### Requirement
In the warp drive text, which Greek letter stands for Cochrane's variable?

### Exercise text
※ ※ ※

A booklet included in MAPS entitled "Introduction to Navigation: Star Fleet Command" listed all the worlds explored by the U.S.S. Enterprise during TOS, as well as other key worlds mentioned in TREK. The booklet also provided a detailed monograph on the history and technical workings of warp drive. Part of this monograph included a detailed table based on Cochrane's Formula for calculating real-space FTL velocities based on warp factor that included a heretofore unheard of element: Cochrane's variable. Cochrane's variable, indicated by the use of the Greek letter chi (looks like an italicized "x") which enhanced warp speeds based on environmental factors.
Cochrane's formula formed a basis for logically explaining how warp velocity could be so incredibly fast in some situations (traveling over 1,000 light-years in a day; "Obsession", "That Which Survives") but then warp speeds seem to drop to their "ideal" values (chi = 1.0) in others. When TNG started up, Roddenberry et al., put in place the anti-FJ rules, and MAPS became a "canon" casualty. Oddly enough, there are examples of TNG warp speeds resembling the same variations as what MAPS tried to capitalizes on in TOS/TAS/TMP (off the top of my head "Conspiracy", "Where Silence Has Lease", "Tin Man", "Transfigurations" and "The Best of Both Worlds" seem to fit) but Roddenberry and company refused to acknowledge the issue. Fans of MAPS who picked up on Richard Arnold's pronouncements of certified "Star Trek fact", another way to saying what's canon and wit isn't, were a little miffed.

※ ※ ※

### Supplied entries
| crystal | symmetry | system | method | result |
|---|---|---|---|---|
| HgIn2PbI3Cl | P1, No. 1 | P1 chemical order, 40% hetero-pairs | DFT (r2SCAN) | hole eff. mass (directional harmonic avg.) 0.567 m_0; E − E(Cm order, 42% unlike pairs) 6.474 meV/atom |
| ordered Ir3Sn0.5Ge0.5 | P4/nbm, No. 125 | - | DFT (PBEsol) | calculated band-gap energy 0.00 eV |
| FeCo2PtN | P4/mmm, No. 123 | external pressure of 12 GPa | MACE-MPA-0 (machine-learned potential) | average volume per atom 10.3 Å³/atom |
| EuIr2Sb2 | I4/mmm, No. 139 | - | DFT (PBEsol) | net spin moment 1.42 μB/atom |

※ ※ ※

### Solved problem
Chi